I finally wanted to enable my users to relay mails via my own MTA, as it’s quite comfortable to be able to use the same outgoing mail server no matter what computing device you currently use or where you currently are. About three years ago there were no solutions enabling SMTP AUTH for Postfix without recompiling packages, so I had to wait until today where such features are now officially available within Debian.
I found several HOWTOs about configuring SMTP AUTH with Postfix on Debian Woody or Debian Sarge, but things have changed (or will change, as Etch hasn’t been released yet). The Postfix version in Sarge is 2.1, whereas in Etch it’s 2.3. This is how I did it:
First, note that you don’t have to patch or (re-)compile anything. Etch’s Postfix package already supports TLS! First, I cared about configuring authentication with SASL, and after that I restricted authentication to TLS only. This makes debugging easier during the process. Because encryption already happens at the TLS-layer, I don’t need MD5 authentication and can stay PLAIN.
Besides postfix and libsasl2-2, which I already had installed, install sasl2-bin and the libsasl2-modules —the first package includes the saslauthd, and the second one the authentication modules. Edit /etc/default/saslauthd such that the daemon is started automatically. Note that Postfix runs chroot’ed in Debian, therefore the socket of saslauthd has to be located in a directory somewhere under /var/spool/postfix, say, var/run/saslauthd, which you have to create first. You should now have something like:
START=yes
OPTIONS="-c -m /var/spool/postfix/var/run/saslauthd"
You may now start saslauthd.
I’m not sure if you really have to add the user postfix to the group sasl, but I did it as mentioned in the HOWTOs. Now I created /etc/postfix/sasl/smtpd.conf with the following content:
pwcheck_method: saslauthd
mech_list: PLAIN LOGIN
log_level: 1
In /etc/init.d/postfix, search for the variable FILES and add the string etc/postfix/sasl/smtpd.conf to the list.
Then I edited /etc/postfix/main.cf to contain
smtpd_sasl_auth_enable = yes
smtpd_sasl_security_options = noanonymous
broken_sasl_auth_clients = yes
I didn’t configure any realm, i.e., users don’t have to hand over username@domain but only their username. In the smtpd_recipient_restrictions, place permit_sasl_authenticated right before permit_mynetworks —now, SASL-authenticated users may relay their mail. You don’t need a file /etc/pam.d/smtp as mentioned in the HOWTOs. You can already test your configuration by talking plain SMTP to your mailserver by issuing
$ telnet servername smtp
After saying
ehlo clientname
to your server you should get a response containing the lines
250-AUTH PLAIN LOGIN
250-AUTH=PLAIN LOGIN
I tested it via Evolution: On the “Sending Email”-tab of your account configuration disable encryption and click on “Check for supported types”. The drop-down list should now have all options disallowed except PLAIN and LOGIN. You can already relay your mail with this. But your password is not yet safe!

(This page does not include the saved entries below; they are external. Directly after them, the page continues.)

First-principles data

Q: What does r2SCAN+rVV10 give for a-Si28.1Y8.4O52.7N10.8 (remark: a learned potential made the glass; this method failed its lab check; its conductivities tend to be low)?
A: The Allen-Feldman thermal conductivity (600 K) is 0.989 W/(m K).

Task: estimate the r2SCAN with HSE06's shift result for amorphous germanium-tellurium-selenium (50 at.% Ge, 23 at.% Te and 27 at.% Se) (remark: a learned potential made the glass; this method failed a lab check: Tauc gap, between like materials).
Answer: calculated Tauc gap 0.594 eV

Task: estimate the HSE06 result for P on Al's site in amorphous Zr2Al2O7 (remark: this method missed its lab check; a learned potential made the glass).
Answer: standard deviation over sites of the vertical level above valence band (charge 0 to +1) 0.38 eV and standard deviation over sites of the vertical level above valence band (charge -1 to 0) 0.62 eV

Task: estimate the r2SCAN+rVV10 result for a-Nb27.5Al1.4O71 (remark: a learned potential made the glass).
Answer: mean coordination of the cations 5.379, mean bond length 1.942 Å and formation energy -2.850 eV/atom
tetragonal BeS2Zn [P-4m2], at 3 GPa by GW (G0W0 from PBE) → theoretical E_g 4.19 eV
orthorhombic SnTi2V [Ama2] by r²SCAN → V/N 16.9 Å³ per atom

Computed values

orthorhombic Cs1 H1 O1 (space group Cmc21, No. 36), +1.5% biaxial strain in the (001) plane | DFT-LDA (remark: without LO-TO splitting) | highest Γ-point phonon frequency: 2893 cm⁻¹
trigonal Re1 S3 Se1 Ti1 (space group P3m1, No. 156) | rVV10 (remark: without LO-TO splitting) | highest Γ-point phonon frequency: 382 cm⁻¹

For TLS you’ll need a certificate. I was already using one for Courier-IMAP which should now also be used for Postfix. I had created it via
/usr/bin/openssl req -new -x509 -days 730 -nodes \
-out /etc/courier/imapd.pem -keyout /etc/courier/imapd.pem
To activate TLS in Postfix, I added the following to /etc/postfix/main.cf:
smtpd_use_tls = yes
smtpd_tls_auth_only = yes
smtpd_tls_key_file = /etc/courier/imapd.pem
smtpd_tls_cert_file = /etc/courier/imapd.pem
smtpd_tls_CAfile = /etc/courier/imapd.pem
smtpd_tls_loglevel = 1
smtpd_tls_received_header = yes
smtpd_tls_session_cache_timeout = 3600s
tls_random_source = dev:/dev/urandom
The second line hides the authentication options until the client initiates a TLS-session, where they become available again. You can test it with Evolution as before, you’ll see that it will only work with TLS encryption selected (and not with SSL). That’s it!
If you want to enable a whole Postfix-installation to always relay mail via SMTP AUTH to that MTA you’ve just configured, you’ll step over a tiny problem: As there are no authentication options offered before a TLS-session is initiated, your Postfix-client simply won’t use authentication. But first, place a valid username/password-combination into /etc/postfix/sasl_passwd like
servername username:password
then chmod 600 and postmap it. You need the following lines in your client’s /etc/postfix/main.cf:
relayhost = servername
smtpd_use_tls = yes
smtp_use_tls = yes
smtp_sasl_auth_enable = yes
smtp_sasl_password_maps = hash:/etc/postfix/sasl_passwd
smtp_sasl_security_options = noanonymous
Note that you actually don’t need the second line, as it’s for smtpd, whereas the third line forces the smtp-client to first start a TLS-session by which the authentication options become available. Your client’s Postfix will now relay its mails via SMTP AUTH to your server’s Postfix. Have fun!